Meechan's speech was much like the one he gave at Tommy Robinson's Day for Freedom event – about how he nearly got put in prison over a joke, warning that the state shouldn't overreach in that way. He added: "the dark presence of authoritarianism looming on the horizon… absolutely terrifies me". The very next speech was on law and order, about how we're not sending nearly enough people to prison. Supposed "libertarians" are allying with the hang-'em-and-flog-'em brigade. "Classical liberals" are teaming up with High Tories – Tories for whom the Tories aren't Tory enough.
This contradiction is perhaps best captured by a video of Sargon of Akkad's from June, in which he announces he's joining UKIP. As an example of the country going to hell in a handcart, he points to a story with the headline, "Drill rap gang banned from making music without police permission in legal first". "I don't give a shit about how apparently violent drill rap music is," he says "…but I tell you what I do give a fuck about, is the idea that someone has to ask the police for permission before making music… 'Oi mate, do you have a licence for that mix-tape?' Get FUCKED! I'm joining UKIP, I don't give a shit!"

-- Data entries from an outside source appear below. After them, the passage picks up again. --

First-principles data

strontium zirconate (space group Pm3̄m, No. 221) (same cell size and shape as SrTiO₃) was studied in PBE (remark: doubtful), where its hole mass (harmonic mean over directions) equals 0.577 m_e. Ge₅Si₉ (space group R3m, No. 160) was studied in MACE-MPA-0 (machine-learned potential) (remark: without LO-TO splitting), where its highest zone-center phonon frequency equals 412 cm-1.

{"formula": "Hg2MgZn3S6", "sg": "Cm", "case": "+2.25% shear strain between [001] and [010]", "xc": "B3LYP", "computed smallest direct gap [eV]": 2.130}
{"formula": "KNa3C4N4", "sg": "Pm", "xc": "r²SCAN+D4", "mean electronic relative permittivity": 1.635, "long-wavelength refractive index (mean over directions)": 1.279}
{"formula": "NiRh4Al5", "sg": "P4/m", "xc": "WC", "density of states within about 0.2 eV of the Fermi level [states/eV per atom]": 0.415}
{"formula": "BaMgSb", "sg": "I4/mmm", "xc": "r²SCAN", "volume [Å³/atom]": 33.0}
{"formula": "PbTe3", "sg": "P4/mmm", "case": "on the lattice of SnTe3", "xc": "HSE06", "remark": "doubtful: the k-mesh, or the interpolation on it, may be too coarse", "density of states within about 0.2 eV of the Fermi level [states/eV per atom]": 0.319, "mean Fermi velocity [10⁵ m/s]": 14.19}
{"formula": "RbFeSe2", "sg": "C2/c", "case": "+1.6% biaxial strain in the (010) plane", "xc": "PBEsol", "net magnetic moment [μB/atom]": 0.00}
{"formula": "Ga5PAs2Sb2", "sg": "R3m", "xc": "HSE06", "computed smallest direct gap [eV]": 0.200}
{"formula": "LiThNTe", "sg": "R-3m", "xc": "r²SCAN+D4", "lowest optical phonon at the zone centre (negative if imaginary) [cm⁻¹]": 68.51, "mean electronic relative permittivity": 6.872, "long-wavelength refractive index (mean over directions)": 2.622}
{"formula": "Fe3Ni3Ga2", "sg": "Fmmm", "xc": "PET-OMat-S (machine-learned potential)", "remark": "doubtful: it relaxed to a cell whose proportions differ from the given one's by over 8%", "transverse speed of sound in a polycrystal [km/s]": 2.527, "elastic Debye temperature [K]": 369.8}
{"formula": "Sn5Ge2Si3", "sg": "R3m", "case": "at 3 GPa", "xc": "AM05", "density of states within about 0.2 eV of the Fermi level [states/eV per atom]": 0.189}
{"formula": "RbTaAs2", "sg": "I-42d", "xc": "r²SCAN", "hole mass (harmonic mean over directions) [m_e]": 0.358}
{"formula": "Rb3ScAl2Sb3H3", "sg": "R3", "xc": "r²SCAN", "highest zone-centre vibration of the computed cell [cm⁻¹]": 1620, "energy of mixing from RbScSbH and RbAlSbH in the P3m1 structure [meV/atom]": 17.25}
Calculated properties

r2SCAN predicts that Sr₂PtAgAl₄ in Amm2, orthorhombic has a reflectance at 450 nm of 47 %, a reflectance at 550 nm of 44 %, a reflectance at 633 nm of 50 % and a reflectance at 650 nm of 53 %. r2SCAN gives La2PtCu3As4 in P-4m2 a reflectance at 450 nm of 51 %, a reflectance at 550 nm of 52 %, a reflectance at 633 nm of 52 % and a reflectance at 650 nm of 52 %. r2SCAN gives hexagonal RuNb<sub>4</sub>S<sub>8</sub> in #194 a reflectance at 450 nm of 38 %, a reflectance at 550 nm of 38 %, a reflectance at 633 nm of 32 % and a reflectance at 650 nm of 32 %. r2SCAN gives tetragonal LaMg<sub>2</sub>Ag<sub>2</sub> in #139 a reflectance at 450 nm of 58 %, a reflectance at 550 nm of 63 %, a reflectance at 633 nm of 68 % and a reflectance at 650 nm of 69 %. r2SCAN predicts that Y6CO2N3 in C2/m has a reflectance at 450 nm of 18 %, a reflectance at 550 nm of 19 %, a reflectance at 633 nm of 19 % and a reflectance at 650 nm of 18 %. r2SCAN predicts that hexagonal CaLaNi<sub>6</sub>Pd<sub>2</sub>B<sub>2</sub> in #191 has a reflectance at 450 nm of 55 %, a reflectance at 550 nm of 57 %, a reflectance at 633 nm of 53 % and a reflectance at 650 nm of 52 %. r2SCAN gives orthorhombic MgPd<sub>4</sub>Te in #38 a reflectance at 450 nm of 55 %, a reflectance at 550 nm of 57 %, a reflectance at 633 nm of 58 % and a reflectance at 650 nm of 58 %. r2SCAN predicts that orthorhombic HfZr<sub>2</sub>Ir<sub>3</sub> in #71 has a reflectance at 450 nm of 47 %, a reflectance at 550 nm of 52 %, a reflectance at 633 nm of 54 % and a reflectance at 650 nm of 53 %. r2SCAN gives trigonal Ag<sub>4</sub>GaAl<sub>2</sub> in #156 a reflectance at 450 nm of 75 %, a reflectance at 550 nm of 73 %, a reflectance at 633 nm of 73 % and a reflectance at 650 nm of 73 %. r2SCAN gives orthorhombic La<sub>2</sub>Ir<sub>5</sub>B<sub>4</sub> in #69 a reflectance at 450 nm of 46 %, a reflectance at 550 nm of 50 %, a reflectance at 633 nm of 53 % and a reflectance at 650 nm of 53 %. r2SCAN gives tetragonal La<sub>2</sub>AuAl<sub>7</sub> in #99 a reflectance at 450 nm of 59 %, a reflectance at 550 nm of 60 %, a reflectance at 633 nm of 61 % and a reflectance at 650 nm of 61 %. r2SCAN predicts that orthorhombic ZrPd<sub>5</sub>Au<sub>6</sub> in #71 has a reflectance at 450 nm of 57 %, a reflectance at 550 nm of 56 %, a reflectance at 633 nm of 61 % and a reflectance at 650 nm of 61 %.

First-principles data

Calculations on the initial uptake of bis(ethylcyclopentadienyl)ruthenium after the inhibitor acetic acid (100 Pa; a layer with a one-molecule gap in each cell wherever it stays, which leaves SiOCH with none) on bare Cu(111) versus methylated amorphous SiO2 (a model of SiOCH), with 2.8 Si-CH3 and 1.4 OH per nm² (precursor at 10 Pa) with transition-state theory on optB88-vdW//r2SCAN+rVV10 (no better than guessing on published processes) (remark: r2SCAN+rVV10 missed its lab check on sticking probabilities; first steps on ideal surfaces, not a film's selectivity; one patch of a glass that a learned potential made; the limits are for a further step that takes 1 s or no time; the slab may have a lower form; this approach missed its lab check on selectivity; uptake on Cu(111) is rough; uptake on SiOCH may be too high) yield a lower bound on log10 of the ratio of uptake rates, Cu(111) to SiOCH, at 150 °C of -1.4 and a maximum log10 ratio of uptake rates, Cu(111) over SiOCH, at 150 °C (upper bound) of 2.3.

First-principles data

According to HSE06@PBE, thortveitite-type In2Ge2O7 (C2/m, no. 12) (+1% uniaxial strain along [001]) has a calculated lowest direct band-gap energy E_dir of 3.742 eV. When unstrained In2Ge2O7 (C2/m) is measured, the band gap is 4.43 eV.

We ran PET-OMAD-S+D3(BJ) (machine-learned potential) on LiScC (F-43m) and found that its formation energy is -0.33 eV per atom.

{"compound": "diamond cubic Si", "space_group": "Fd-3m", "system": "Zn on Si's site next to interstitial C, charge -1, spin 1/2, about C2v symmetry, nucleus: Si with 4 Si at 2.33 to 2.36 Å, 3.19 Å from the atom with the most spin, mean of 4 alike", "method": "PBEsol on HSE06 geometries", "remark": "a lower, rearranged state exists", "net spin on the atom (in its Voronoi cell) [electrons]": 0.029}
{"compound": "4H-SiC", "system": "boron–fluorine defect pair (B_C–F_C), 4H polytype, charge +1, spin 1/2, on the quasi-cubic site of C and the quasi-cubic site of C, about C1 symmetry, nucleus: Si with 3 C at 1.84 to 1.86 Å, with the most spin", "method": "r2SCAN on HSE06 geometries", "remark": "this charge is never the stable one", "net spin on the atom (in its Voronoi cell) [electrons]": 0.331}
* Ca3LaCd4Si4 in C2/m: r2SCAN average DOS within approximately ±0.4 eV of the Fermi level 0.344 states/eV per atom, highest Gamma-point phonon wavenumber of the calculated cell 308.0 cm-1
* Sn<sub>4</sub>SiGe<sub>5</sub> in Imm2, -3% isotropic strain within the (010) plane: PBEsol atomic volume 26.1 Å3/atom
* KZn₂BO₃Cl₂ in R32: HSE06 theoretical bandgap energy 5.59 eV [experiment: optical gap 6.42 eV (UV absorption edge)]
* SnGeSe<sub>2</sub> in Cm: rVV10 highest Gamma-point phonon wavenumber of the calculated cell 219.8 cm-1, E<sub>mix</sub> (ref. GeSe and SnSe, both I4/m) 6.176 meV/atom
* β-WB, uniaxial strain ε = -2.4% along [010]: HISS average DOS within approximately ±0.2 eV of the Fermi level 0.285 states/eV per atom, Fermi velocity averaged over the Fermi surface 8.394 10⁵ m/s, E<sub>strained</sub> − E<sub>unstrained</sub> 9.633 meV/atom, longitudinal stress in uniaxial tension (+) or compression (−) -13.06 GPa
* Ag<sub>3</sub>PO<sub>4</sub> in P-3m1, uniaxial strain ε = +1% along [11-20]: PBEsol atomic volume 13.5 Å3/atom [experiment: unstrained Ag3PO4 (P-43n): volume 13.68 Å³/atom (diffraction)]
* Pt<sub>3</sub>STe<sub>3</sub>Se<sub>2</sub> in R3: HSE06+D3(BJ) (remark: doubtful: the cell and its end members may not have kept one structure) E<sub>mix</sub> (ref. Pt<sub>3</sub>SSe<sub>5</sub> and Pt<sub>3</sub>STe<sub>5</sub>, both R3) 1.173 meV/atom
* Hg<sub>2</sub>PtCu<sub>3</sub> in P-3m1: PET-OMat-S (machine-learned potential) wavenumber of the lowest-lying optical phonon at the Brillouin zone centre (negative if imaginary) 59.18 cm-1
* Hf<sub>3</sub>ZrC<sub>4</sub> in Pmmm: PET-OMAD-S (machine-learned potential) E<sub>form</sub> -0.99 eV atom⁻¹
* AgZnVO4 in I-4, +1.6% biaxial strain in the (100) plane, other dimensions held: HSE06 wavenumber of the lowest-lying optical phonon at the Brillouin zone centre (negative if imaginary) 53.32 cm-1
* RbGeSbBr6 in P312: r2SCAN atomic volume 38.5 Å3/atom
* WNi<sub>3</sub> in Pm-3m: OFR2 E<sub>form</sub> 0.12 eV atom⁻¹
* SrMg2SbBi in P3m1: r2SCAN effective mass of electrons 0.31 m_0
* Li<sub>2</sub>O in Pnma, uniaxial strain ε = +0.8% along [100]: rigid-ion Morse (force field) atomic volume 7.8 Å3/atom [experiment: unstrained Li2O (Fm-3m): volume 8.26 Å³/atom (diffraction)]
* Ag2PbSTe2 in Cmc21: PBEsol wavenumber of the lowest-lying optical phonon at the Brillouin zone centre (negative if imaginary) 20.41 cm-1
* HfV<sub>3</sub>CN<sub>3</sub> in Amm2: r2SCAN average DOS within approximately ±0.2 eV of the Fermi level 0.523 states/eV per atom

First-principles data

LaPt2B (P6222), (11-21) surface, ending in B over B and Pt
functional: r2SCAN meta-GGA
E<sub>vac</sub> − E<sub>F</sub>: 3.6 eV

Quite right, too, but is a party of bigoted curtain twitchers really going to stand up for young kids from cities who rap about stabbing each other?
I caught Meechan just after leader Gerard Batten's speech, and he told me that while he wouldn't stand as a UKIP candidate "on the grounds that they make your address public", he agreed with "Everything [Batten] said in the parts of the speech I heard, especially the freedom of speech part, the immigration policy, clean Brexit, I completely agree."
Sargon of Akkad's video set out how he saw his work in the party: "I'm going to be doing everything I can to promote the party and the shared values that we have, and to help re-establish the moral good that is our shared British identity… this is where I'm planting my Union Jack. This is where I'm saying, 'That's it; this is far enough and no further,'" he said, before ending with a Shakespearian flourish: "So come the three corners of the world in arms and we will shock them."
The YouTubers have found their natural home. This is UKIP 2.0. A shared sense of doom at perceived threats to Western civilisation will be enough to bind the vloggers with the kippers. Bigotry against Muslims and defence of an absolutist interpretation of free speech dovetail perfectly well. And if this creates a political environment which enables further discrimination against Muslims, throwing their rights under the bus? "I approve of what you say, and I will defend to the death your right to say it, sir!" Everyone's a winner, right?